As part of Norton’s 2017 Cyber Security Insights Report, a survey of more than 1,000 online adults in the UAE, parents shared their experiences about managing their children’s online activities and how confident they felt in their own ability to keep their children safe online.
According to the study, among the 87 percent of parents are concerned that their children spend too much time in front of a screen. It also noted that 88 percent of parents (particularly mums) worry about their children being bullied online. 84 percent of parents are concerned that their children are sharing too much personal information with strangers and 82 percent are worried that they are being lured into meeting a stranger and are downloading malicious programmes or applications.
In many cases, these worries stem from parents’ own personal experience or those they have heard from other parents such as one in three (31 percent) of parents in the UAE has a child who has been bullied online or knows someone whose children have been cyber bullied; and one in three (34 percent) indicate either their child’s online activities have compromised their own security or know someone whose children’s activities have had a similar effect.
However, the Norton study pointed out that while there are increasing concerns from parents, many of them still take a hands-off approach when it comes to protecting their kids online.
Sixty-six percent don’t limit access to any websites or apps. In addition, more than one in six sometimes allow their children to shop online without supervision. More than one-third of parents in the UAE (34 percent) let children to browse the web unsupervised.

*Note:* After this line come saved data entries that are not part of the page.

Relaxed structures: PtNi3Si4

Biaxial strain was applied to PtNi3Si4 in the (001) plane. Positive strain is tensile. Indices refer to the conventional cell of the ordered crystal (Pm). The atoms and the rest of the lattice relaxed, so that the only stress is the imposed one.

PtNi3Si4 (Pm), relaxed in PBEsol (Quantum ESPRESSO):
{"group": "Pm", "cell": {"a": 5.218, "b": 3.406, "c": 5.67, "beta": 90.24}, "sites": [["Ni", "1a", 0.0121, 0, 0.8109], ["Ni", "1a", 0.5053, 0, 0.6945], ["Ni", "1b", 0.9945, 0.5, 0.1844], ["Pt", "1b", 0.4947, 0.5, 0.3137], ["Si", "1a", 0.1638, 0, 0.424], ["Si", "1a", 0.689, 0, 0.0691], ["Si", "1b", 0.3136, 0.5, 0.9047], ["Si", "1b", 0.827, 0.5, 0.5988]]}

PtNi3Si4 (Pm), -0.5% biaxial strain in the (001) plane, relaxed in PBEsol (Quantum ESPRESSO):
{"group": "Pm", "cell": {"a": 5.192, "b": 3.389, "c": 5.698, "beta": 90.25}, "sites": [["Ni", "1a", 0.0122, 0, 0.8107], ["Ni", "1a", 0.5057, 0, 0.6945], ["Ni", "1b", 0.9944, 0.5, 0.1845], ["Pt", "1b", 0.4946, 0.5, 0.3133], ["Si", "1a", 0.1635, 0, 0.4251], ["Si", "1a", 0.6891, 0, 0.0681], ["Si", "1b", 0.3138, 0.5, 0.9055], ["Si", "1b", 0.8267, 0.5, 0.5983]]}

PtNi3Si4 (Pm), -1% biaxial strain in the (001) plane, relaxed in PBEsol (Quantum ESPRESSO):
{"group": "Pm", "cell": {"a": 5.166, "b": 3.372, "c": 5.729, "beta": 90.26}, "sites": [["Ni", "1a", 0.0124, 0, 0.8104], ["Ni", "1a", 0.5059, 0, 0.6945], ["Ni", "1b", 0.9945, 0.5, 0.1846], ["Pt", "1b", 0.4947, 0.5, 0.3129], ["Si", "1a", 0.1631, 0, 0.4262], ["Si", "1a", 0.6892, 0, 0.0671], ["Si", "1b", 0.314, 0.5, 0.9065], ["Si", "1b", 0.8262, 0.5, 0.5977]]}

PtNi3Si4 (Pm), -1.5% biaxial strain in the (001) plane, relaxed in PBEsol (Quantum ESPRESSO):
{"group": "Pm", "cell": {"a": 5.14, "b": 3.355, "c": 5.758, "beta": 90.27}, "sites": [["Ni", "1a", 0.0125, 0, 0.8101], ["Ni", "1a", 0.5061, 0, 0.6945], ["Ni", "1b", 0.9946, 0.5, 0.1849], ["Pt", "1b", 0.4948, 0.5, 0.3125], ["Si", "1a", 0.1628, 0, 0.4273], ["Si", "1a", 0.6894, 0, 0.0661], ["Si", "1b", 0.3141, 0.5, 0.9074], ["Si", "1b", 0.8258, 0.5, 0.5972]]}

PtNi3Si4 (Pm), -1.5% biaxial strain in the (001) plane, other dimensions held, relaxed in PBEsol (Quantum ESPRESSO):
{"group": "Pm", "cell": {"a": 5.14, "b": 3.355, "c": 5.67, "beta": 90.23}, "sites": [["Ni", "1a", 0.0136, 0, 0.8118], ["Ni", "1a", 0.5067, 0, 0.6934], ["Ni", "1b", 0.9936, 0.5, 0.1837], ["Pt", "1b", 0.4938, 0.5, 0.3139], ["Si", "1a", 0.1614, 0, 0.4255], ["Si", "1a", 0.6884, 0, 0.0672], ["Si", "1b", 0.3151, 0.5, 0.9056], ["Si", "1b", 0.8273, 0.5, 0.599]]}

Relaxed crystal structures

EuPSe3 (P21/c), relaxed in r2SCAN:
{"group": "P2_1/c", "cell": {"a": 6.972, "b": 7.807, "c": 11.822, "beta": 124.46}, "sites": [["Eu", "4e", 0.2118, 0.1137, 0.251], ["P", "4e", 0.1264, 0.6051, 0.0639], ["Se", "4e", 0.1, 0.1946, 0.9423], ["Se", "4e", 0.2785, 0.6956, 0.9548], ["Se", "4e", 0.3765, 0.0067, 0.7655]]}

KEuOs4P4 (P4/mmm), relaxed in r2SCAN:
{"group": "P4/mmm", "cell": {"a": 4.048, "c": 11.62}, "sites": [["Eu", "1a", 0, 0, 0], ["K", "1d", 0.5, 0.5, 0.5], ["Os", "4i", 0, 0.5, 0.2278], ["P", "2h", 0.5, 0.5, 0.1319], ["P", "2g", 0, 0, 0.3279]]}

NaEuOs4P4 (P4/mmm), relaxed in r2SCAN:
{"group": "P4/mmm", "cell": {"a": 4.057, "c": 10.142}, "sites": [["Eu", "1a", 0, 0, 0], ["Na", "1d", 0.5, 0.5, 0.5], ["Os", "4i", 0, 0.5, 0.2675], ["P", "2h", 0.5, 0.5, 0.1566], ["P", "2g", 0, 0, 0.3808]]}

NaEuIr4P4 (P4/mmm), relaxed in r2SCAN:
{"group": "P4/mmm", "cell": {"a": 3.949, "c": 10.868}, "sites": [["Eu", "1a", 0, 0, 0], ["Na", "1d", 0.5, 0.5, 0.5], ["Ir", "4i", 0, 0.5, 0.2687], ["P", "2h", 0.5, 0.5, 0.1483], ["P", "2g", 0, 0, 0.3856]]}

NaEuAu3P2 (R-3m), relaxed in r2SCAN:
{"group": "R-3m", "cell": {"a": 6.684, "c": 13.298}, "sites": [["Eu", "3a", 0, 0, 0], ["Na", "3b", 0, 0, 0.5], ["Au", "9e", 0.5, 0, 0], ["P", "6c", 0, 0, 0.2297]]}

NaCaAu3P2 (R-3m), no spin, relaxed in r2SCAN:
{"group": "R-3m", "cell": {"a": 6.616, "c": 13.075}, "sites": [["Ca", "3a", 0, 0, 0], ["Na", "3b", 0, 0, 0.5], ["Au", "9e", 0.5, 0, 0], ["P", "6c", 0, 0, 0.2255]]}

LiEuOs4P4 (P4/mmm), relaxed in r2SCAN:
{"group": "P4/mmm", "cell": {"a": 4.048, "c": 9.984}, "sites": [["Eu", "1a", 0, 0, 0], ["Li", "1d", 0.5, 0.5, 0.5], ["Os", "4i", 0, 0.5, 0.2764], ["P", "2h", 0.5, 0.5, 0.1622], ["P", "2g", 0, 0, 0.3884]]}

NaEuOs4P4 (Cmmm), relaxed in r2SCAN:
{"group": "Cmmm", "cell": {"a": 5.752, "b": 10.044, "c": 5.75}, "sites": [["Eu", "2a", 0, 0, 0], ["Na", "2c", 0.5, 0, 0.5], ["Os", "8m", 0.25, 0.25, 0.2514], ["P", "4i", 0, 0.3619, 0], ["P", "4j", 0, 0.1355, 0.5]]}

Norton encouraged parents to put more focus on their children’s online activities and have open discussions with them regarding online boundaries and safe internet habits,
“Reasons for this hands-off approach may vary. Some parents might not know where to start, while others might not be sure how to strike the right balance between protecting their children and respecting their privacy,” said Taufiq. “We should encourage parents to have frank and regular conversations with their children about their online experiences, and reassure them that they are not alone. At the end of the day, all parents are ‘learning on the job.’”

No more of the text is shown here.